Nart, which means “knight” in Ossetian, is the oldest horse in the company. His owner, Eduard Bazaev, proudly says they have been working together since Nart was born.
Eduard explained the secrets of his successful work with Nart:
"It's important not be afraid of him and try to understand him. And also try to please him in every way, but if he shows some character, then you need to be a bit tougher with him. But generally he’s a good boy."
The theater company was established about 20 years ago with nearly 40 horses. Then it owned a large stable and a training area. Now there are only five horses sharing space in a rented stable.
The theater's troubles started when seven leading actors with their horses disappeared in an ice fall during filming for a movie in 2002. After that, the actors say, the theater’s fate was been sealed.
During a tour in Iran, the theatre had to sell some of its horses. The organizers didn’t know that, according to the Russian veterinary law, no animals were allowed to enter Russia from Iran.

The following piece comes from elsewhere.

First-principles data

r2SCAN meta-GGA predicts that monoclinic TaLi3O4 (C2/m, #12) (+1% biaxial strain in the (001) plane) (remark: without LO-TO splitting) has an ω_max(Γ) of 761 1/cm.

So a rich Iranian helped out by buying all the horses, as it was much more expensive for the theater to stay in the country waiting for the situation to be resolved. Thus, the theater lost 14 of its best horses.
The art-director of this studio, Aslambek Galaov, is desperately trying to revive the theater. He confides that the state of affairs is depressing. With a budget of just a $130,000 a year, it’s almost impossible to survive:
"The people that you've seen here are pure enthusiasts. Despite the tiny wages, they still come to work with the horses, feed them and take care of them."
Aleksandr is a riding-master in the theater. He has to support his wife and two daughters on just $140 a month. Aleksandr has looked for a better-paid job many times, but can't give up working with his horses.
"If someone gets involved, they can't just leave – it becomes a life-long passion,” Aleksandr confesses.
“It's like taking the woman you love into your arms and taking here somewhere. Same thing when you work with them, when they understand you. You don't even have to tell them anything – just make a certain gesture, and they'll know what you need."
Having spent 20 years training horses, Aleksandr knows all their habits.
He's anxious that officials pay close attention to solving the theatre's problems, as his enthusiasm and that of the cast and crew won't be enough to save the horses. Officials of the republic have promised to support the company financially before 2010. The theater will celebrate its 20th anniversary by then.